In case you’re not a follower of ESPN2′s First Take (and if you’re not, keep right on doing what you’re doing), there’s been something of a consternation the last few days over some claims resident show troll Skip Bayless made over his high school basketball career – specifically, that he was a “starter” who “shot too much.” Long story short: documents emerged that showed he averaged 1.4 points per game as a senior, he got called out for it on the air, and it was open season on ol’ Skip (not without reason).

Not that Bayless isn’t without his defenders, however. In fact, a couple of those defenders – or at least people who are saying his story isn’t total bullshit – are high school teammates of his. NewsOK caught up with a couple of them. Here’s what they said:

Sports Animal broadcaster Craig Humphreys, who graduated with Bayless from Northwest Classen in 1970, said he remembered Bayless as a seventh man as a senior.

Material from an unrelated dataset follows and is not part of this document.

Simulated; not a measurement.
{"formula": "Sn6P2TeSe3", "space_group": "C2/m", "property": "electric field gradients and quadrupole couplings", "method": {"name": "r²SCAN+rVV10", "program": "dft", "known_error": "In our tests on 74 crystals, 83 quadrupole couplings of various elements lay typically 10% from the measured ones, and within 25% four times in five, though small ones can be far off."}, "notes": ["Spin–orbit coupling is left out, which can move the gradients at and beside Sn and Te. In our tests it moved some heavy elements' by next to nothing, and Bi's in Bi₂Se₃ by over half."], "caution": "Some of these results are doubtful; see the notes after them.", "structure": {"cell": {"a": 18.217, "b": 4.131, "c": 8.362, "beta": 103.44}, "sites": [["Sn", "4i", 0.1752, 0, 0.1044], ["Sn", "4i", 0.1754, 0, 0.5717], ["Sn", "4i", 0.4903, 0, 0.7315], ["P", "4i", 0.3318, 0, 0.6642], ["Te", "2a", 0, 0, 0], ["Se", "2c", 0, 0, 0.5], ["Se", "4i", 0.335, 0, 0.167]], "relaxed_in": "r²SCAN+rVV10", "starting_structure": "a calculated one from the Alexandria database"}, "values": {"sites": null}, "ground_state": {"method": "r²SCAN+rVV10", "program": "dft", "energy_above_hull_meV_per_atom": 83, "magnetic_order": "none"}, "notes_on_the_results": {"notes": ["The gradients are for atoms at rest. Vzz is the tensor's principal value of largest size, in 10²¹ V/m², and η its asymmetry. A site's number counts its element's sites in the structure's order. None is given as a value, since a gradient at P didn't settle.", "The gradient at P didn't settle, since its Vzz of about −0.48 changes by 0.37 on a coarser mesh of k-points.", "Vzz at other sites: Sn1 +1.08, Sn2 +2.26, Sn3 −0.75, Te +8.39, Se1 −9.37, Se2 −3.42. Vzz at Sn3 is unsure, since it changes much with the k-points.", "At another element's site that isn't called unsure, a coarser mesh of k-points may change the gradient by up to a quarter, or by 0.04 × 10²¹ V/m² where it is small."]}, "run_times": {"this_property": ["r²SCAN+rVV10 single point with electric field gradients, 2 runs (12 atoms): 18 s (288 k-points) and 32 s (648 k-points) on 16 vCPUs (Intel Xeon)."]}}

“He probably did start some games,” he said. “His senior year he was like the No. 7 man. Coach (Don) Van Pool and Skip were never really on the same page. I love Coach Van Pool. He was a Henry Iba disciple, but he was more of a slowdown guy and Skip was more get up and down the floor. Skip could really shoot. He really could.”

Bruce Scott, a 6-2 guard on that team who went on to play at OU, said he remembered Bayless starting a “handful of games.” “He got lost in the shuffle there. He would have scored 18 points a game at John Marshall.”

Essentially: Bayless made it sound like he was a much bigger deal than he was, but there was just enough truth in what he tweeted (i.e. started some games) that, if these teammates are right, he didn’t outright lie. Of course, 1970 was a long time ago and the players’ memories aren’t necessarily dead-on, but they’re the best we’ve got.

And so we have to wonder: did Bayless actually, possibly catch too much flak for this? It’s hard to imagine ever thinking he might be getting more grief than he deserves – we might be writing about how ridiculous something he said was every day, if we hadn’t mercifully stopped watching First Take for the most part – but this “story” has been going on for days. Not that he didn’t deserve to get called out – he even admitted his tweets only told “5 percent” of the full story of his high school career. He deserved to have to explain himself. He deserved some ridicule. He probably shouldn’t have said any of it to begin with.

But of all his First Take ridiculousness (here’s an incomplete list of it), we’re a little surprised this is what wound up striking such a nerve (check the right sidebar here for a look at the way this story is dwarfing all others on newsOK’s site in terms of pageviews). He’s earned the ridicule he gets, but it seems like this high school basketball story is producing a disproportionate amount of it.